- _DIRECTIONS_: Each of the records below must be reproduced verbatim.

- _DATA PROVIDED_:
formula  space group  system  experiment  functional  V/N [Å³/atom]
Mg3Hf2TiIr3Al3  Imm2  -  -  PBEsol  15.7
SnTiO3  P2_1/m  +1.2% biaxial strain in the (010) plane  -  rVV10  15.2
AgGaSe2O8  C2/m  -  -  GAM  14.5
TaTiAu8  Cmmm  -  -  r²SCAN  17.4
Sb2O2Se  I4/mmm  -  -  BEEF-vdW  17.7
RuTiCN  Amm2  -  -  HSE06  9.7
MgSiO3  R32  at 8 GPa  MgSiO3 (Pbca) at ambient pressure: volume = 10.39 Å³/atom (diffraction)  SCAN  8.3
tetragonal SnO  -  -  volume = 17.48 Å³/atom (diffraction)  rVV10  18.7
DFT results

With DFT (r2SCAN), we obtain for Sc2FeIr5B2 (P4/mbm, No. 127) a volume per atom of 13.3 Å^3/atom. When it is measured, the volume is 13.30 Å³/atom (diffraction). Calculations on HgNi2Se3 (P-3m1, No. 164) with DFT (r2SCAN) yield a volume per atom of 19.1 Å^3/atom. Calculations on PtSi15C16 (Cm, No. 8) with DFT (r2SCAN) yield a volume per atom of 10.6 Å^3/atom. With hybrid DFT (HSE06), we obtain for Lu2ZrO5 (C2/c) a volume per atom of 13.7 Å^3/atom.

DFT results

When STeZn₂ (P3m1) ((11-20) in-plane biaxial strain of -2.25%, no out-of-plane cell relaxation) is calculated with PBE+D3(BJ), the me* is 0.16 m_0.
We ran PBE on C₆Si₅Sn (P3m1) and found that its me* is 0.42 m_0.
When GeSSe (P3m1) is calculated with r²SCAN+D3(BJ), the me* is 0.31 m_0.
We ran PBE+D3(BJ) on HfS₂Se₂Sn (P3m1) and found that its me* is 0.49 m_0.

Calculated properties

- AlInO$_{3}$ [R3c]: PBEsol E$_{f}$ -2.36 eV atom⁻¹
Calculated properties

When the band of the antisymmetric Zr-Cl stretch of Cl bonded to Zr (one mode per cell) at the reacting site after the step Hf-O-H* + ZrCl4 → Hf-O-ZrCl3* + HCl (earlier: HfCl4 binds at O-H and loses Cl as HCl, then H2O replaces the grafted group's Cl with OH, releasing HCl (three times)) on α-cristobalite SiO₂(101) surface with 4.9 single silanol groups per nm² (cell covering 1.6 square nanometres) is calculated with r2SCAN+rVV10 (remark: not checked against measurements; the product may have lower forms), the out-of-plane IR intensity per cell is 46 km/mol. When the band of the skeletal bend at Mo bonded to Cl, two O and Si (mixed with the motion of the slab's own bonds; Mo-Cl stretch of Cl bonded to Mo; one mode per cell) at the reacting site after the step Si-H* + MoO2Cl2 → Si-MoO2Cl* + HCl on Si(111), with one H on each top Si atom (1.2 nm² cell) is calculated with DFT-PBEsol (remark: not checked against measurements; the product may have lower forms; less sure, as it couples to atoms that were held), the out-of-plane IR intensity per cell is 0.2 km/mol.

{"compound": "AgMn2AlO4 (silver manganese aluminum oxide)", "space_group": "I-42m", "method": "r²SCAN", "remark": "not the ground state", "volume [Å³/atom]": 12.9}
{"compound": "Sc3Y2GaN6 (scandium yttrium gallium nitride)", "space_group": "P3m1", "method": "r2SCAN+D3(BJ)", "volume [Å³/atom]": 14.3}
{"compound": "Hf3S3Se2Te", "space_group": "P3m1", "system": "biaxially strained by +2.25% in the (0001) plane", "method": "LDA", "volume [Å³/atom]": 23.4}
{"compound": "ZnSiS3", "space_group": "R-3", "method": "r2SCAN+D3(BJ)-ATM", "mean electron effective mass [m_e]": 0.52}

Q: What does PBE+rVV10L give for In2GeSiO7 (space group Cm) (remark: doubtful: it includes the strain energy of another functional's geometry)?
A: The formation energy is -1.99 eV atom⁻¹.

Task: estimate the optB88-vdW result for an atomically thin sheet of BiSbS3 (strained +0.8% along both in-plane axes) (remark: doubtful).
Answer: ionization energy 6.56 eV

Task: estimate the PET-OMat-S+D3(BJ) (machine-learned potential) result for WMo3S5Se3 (space group Pm).
Answer: lowest Γ-point phonon frequency excluding acoustic modes (imaginary reported as negative) 25.68 1/cm

Q: What does HSE06@PBE give for Y3GeN3O2 (space group Fmm2) (lattice fixed to that of La3GeN3O2) (remark: doubtful: a control may not isolate what it is meant to, or may not be quite as described)?
A: The calculated bandgap is 3.74 eV.

Task: estimate the DFT-PBE result for SnGeSi8 (space group R3m).
Answer: lattice constant a 3.962 Å, lattice constant c 48.71 Å, ρ_calc 3.129 g cm⁻³ and mean NN distance 2.393 Å

Task: estimate the DFT-r2SCAN result for CdSnSe2 (space group P4/mmm) (lattice fixed to that of SnGeSe2).
Answer: electronic density of states near the Fermi level (within about 0.2 eV) 0.169 states/eV per atom and mean Fermi speed 7.456 10⁵ m/s

Q: What does PET-MAD-S 1.6 (machine-learned potential) give for W6BaO18 (space group P6mm) ((0001) biaxial strain, ε = -3%)?
A: The average volume per atom is 13.6 Å³/atom.

Task: estimate the DFT-PBE result for Ti2BiScO6 (space group R3).
Answer: average volume per atom 12.2 Å³/atom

r2SCAN+rVV10 predicts that the reaction O-Sn(NMe2)3* + H2O + H2O → O-Sn(NMe2)2(OH)* + HNMe2 + H2O (co-reactant's ligand exchange; following O-H* + Sn(NMe2)4 → O-Sn(NMe2)3* + HNMe2; the grafted Sn is bonded to one O of the surface) on α-cristobalite SiO2(101) with single silanols (one OH per surface Si) at 4.9 per nm² (1.63 nm² simulation cell) has a d(H–O) at the TS (bond formed) of 1.37 Å, a d(H–N) at the TS (bond formed) of 1.33 Å, a d(Sn–O) at the TS (bond formed) of 2.30 Å, a TS bond length of the shorter of the two O–H bonds that are cleaved of 1.08 Å, a transition-state interatomic distance of the O–H bond broken in the reaction, larger of two values of 1.18 Å and a TS bond length of the Sn–N bond that is cleaved of 2.13 Å.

Crystal & Symmetry & System & experiment & Theory & Remark & Surface energy [J/m²] \\
\hline
rhombohedral zinc silicon phosphide & R3m & (11-20)-oriented surface, 3.8 Å film & - & PBE & doubtful: it includes the strain energy of another functional's geometry & 0.4 \\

- _OUTPUT OF THE TASK_:
formula  space group  system  experiment  functional  V/N [Å³/atom]
Mg3Hf2TiIr3Al3  Imm2  -  -  PBEsol  15.7
SnTiO3  P2_1/m  +1.2% biaxial strain in the (010) plane  -  rVV10  15.2
AgGaSe2O8  C2/m  -  -  GAM  14.5
TaTiAu8  Cmmm  -  -  r²SCAN  17.4
Sb2O2Se  I4/mmm  -  -  BEEF-vdW  17.7
RuTiCN  Amm2  -  -  HSE06  9.7
MgSiO3  R32  at 8 GPa  MgSiO3 (Pbca) at ambient pressure: volume = 10.39 Å³/atom (diffraction)  SCAN  8.3
tetragonal SnO  -  -  volume = 17.48 Å³/atom (diffraction)  rVV10  18.7
DFT results

With DFT (r2SCAN), we obtain for Sc2FeIr5B2 (P4/mbm, No. 127) a volume per atom of 13.3 Å^3/atom. When it is measured, the volume is 13.30 Å³/atom (diffraction). Calculations on HgNi2Se3 (P-3m1, No. 164) with DFT (r2SCAN) yield a volume per atom of 19.1 Å^3/atom. Calculations on PtSi15C16 (Cm, No. 8) with DFT (r2SCAN) yield a volume per atom of 10.6 Å^3/atom. With hybrid DFT (HSE06), we obtain for Lu2ZrO5 (C2/c) a volume per atom of 13.7 Å^3/atom.

DFT results

When STeZn₂ (P3m1) ((11-20) in-plane biaxial strain of -2.25%, no out-of-plane cell relaxation) is calculated with PBE+D3(BJ), the me* is 0.16 m_0.
We ran PBE on C₆Si₅Sn (P3m1) and found that its me* is 0.42 m_0.
When GeSSe (P3m1) is calculated with r²SCAN+D3(BJ), the me* is 0.31 m_0.
We ran PBE+D3(BJ) on HfS₂Se₂Sn (P3m1) and found that its me* is 0.49 m_0.

Calculated properties

- AlInO$_{3}$ [R3c]: PBEsol E$_{f}$ -2.36 eV atom⁻¹
Calculated properties

When the band of the antisymmetric Zr-Cl stretch of Cl bonded to Zr (one mode per cell) at the reacting site after the step Hf-O-H* + ZrCl4 → Hf-O-ZrCl3* + HCl (earlier: HfCl4 binds at O-H and loses Cl as HCl, then H2O replaces the grafted group's Cl with OH, releasing HCl (three times)) on α-cristobalite SiO₂(101) surface with 4.9 single silanol groups per nm² (cell covering 1.6 square nanometres) is calculated with r2SCAN+rVV10 (remark: not checked against measurements; the product may have lower forms), the out-of-plane IR intensity per cell is 46 km/mol. When the band of the skeletal bend at Mo bonded to Cl, two O and Si (mixed with the motion of the slab's own bonds; Mo-Cl stretch of Cl bonded to Mo; one mode per cell) at the reacting site after the step Si-H* + MoO2Cl2 → Si-MoO2Cl* + HCl on Si(111), with one H on each top Si atom (1.2 nm² cell) is calculated with DFT-PBEsol (remark: not checked against measurements; the product may have lower forms; less sure, as it couples to atoms that were held), the out-of-plane IR intensity per cell is 0.2 km/mol.

{"compound": "AgMn2AlO4 (silver manganese aluminum oxide)", "space_group": "I-42m", "method": "r²SCAN", "remark": "not the ground state", "volume [Å³/atom]": 12.9}
{"compound": "Sc3Y2GaN6 (scandium yttrium gallium nitride)", "space_group": "P3m1", "method": "r2SCAN+D3(BJ)", "volume [Å³/atom]": 14.3}
{"compound": "Hf3S3Se2Te", "space_group": "P3m1", "system": "biaxially strained by +2.25% in the (0001) plane", "method": "LDA", "volume [Å³/atom]": 23.4}
{"compound": "ZnSiS3", "space_group": "R-3", "method": "r2SCAN+D3(BJ)-ATM", "mean electron effective mass [m_e]": 0.52}

Q: What does PBE+rVV10L give for In2GeSiO7 (space group Cm) (remark: doubtful: it includes the strain energy of another functional's geometry)?
A: The formation energy is -1.99 eV atom⁻¹.

Task: estimate the optB88-vdW result for an atomically thin sheet of BiSbS3 (strained +0.8% along both in-plane axes) (remark: doubtful).
Answer: ionization energy 6.56 eV

Task: estimate the PET-OMat-S+D3(BJ) (machine-learned potential) result for WMo3S5Se3 (space group Pm).
Answer: lowest Γ-point phonon frequency excluding acoustic modes (imaginary reported as negative) 25.68 1/cm

Q: What does HSE06@PBE give for Y3GeN3O2 (space group Fmm2) (lattice fixed to that of La3GeN3O2) (remark: doubtful: a control may not isolate what it is meant to, or may not be quite as described)?
A: The calculated bandgap is 3.74 eV.

Task: estimate the DFT-PBE result for SnGeSi8 (space group R3m).
Answer: lattice constant a 3.962 Å, lattice constant c 48.71 Å, ρ_calc 3.129 g cm⁻³ and mean NN distance 2.393 Å

Task: estimate the DFT-r2SCAN result for CdSnSe2 (space group P4/mmm) (lattice fixed to that of SnGeSe2).
Answer: electronic density of states near the Fermi level (within about 0.2 eV) 0.169 states/eV per atom and mean Fermi speed 7.456 10⁵ m/s

Q: What does PET-MAD-S 1.6 (machine-learned potential) give for W6BaO18 (space group P6mm) ((0001) biaxial strain, ε = -3%)?
A: The average volume per atom is 13.6 Å³/atom.

Task: estimate the DFT-PBE result for Ti2BiScO6 (space group R3).
Answer: average volume per atom 12.2 Å³/atom

r2SCAN+rVV10 predicts that the reaction O-Sn(NMe2)3* + H2O + H2O → O-Sn(NMe2)2(OH)* + HNMe2 + H2O (co-reactant's ligand exchange; following O-H* + Sn(NMe2)4 → O-Sn(NMe2)3* + HNMe2; the grafted Sn is bonded to one O of the surface) on α-cristobalite SiO2(101) with single silanols (one OH per surface Si) at 4.9 per nm² (1.63 nm² simulation cell) has a d(H–O) at the TS (bond formed) of 1.37 Å, a d(H–N) at the TS (bond formed) of 1.33 Å, a d(Sn–O) at the TS (bond formed) of 2.30 Å, a TS bond length of the shorter of the two O–H bonds that are cleaved of 1.08 Å, a transition-state interatomic distance of the O–H bond broken in the reaction, larger of two values of 1.18 Å and a TS bond length of the Sn–N bond that is cleaved of 2.13 Å.

Crystal & Symmetry & System & experiment & Theory & Remark & Surface energy [J/m²] \\
\hline
rhombohedral zinc silicon phosphide & R3m & (11-20)-oriented surface, 3.8 Å film & - & PBE & doubtful: it includes the strain energy of another functional's geometry & 0.4 \\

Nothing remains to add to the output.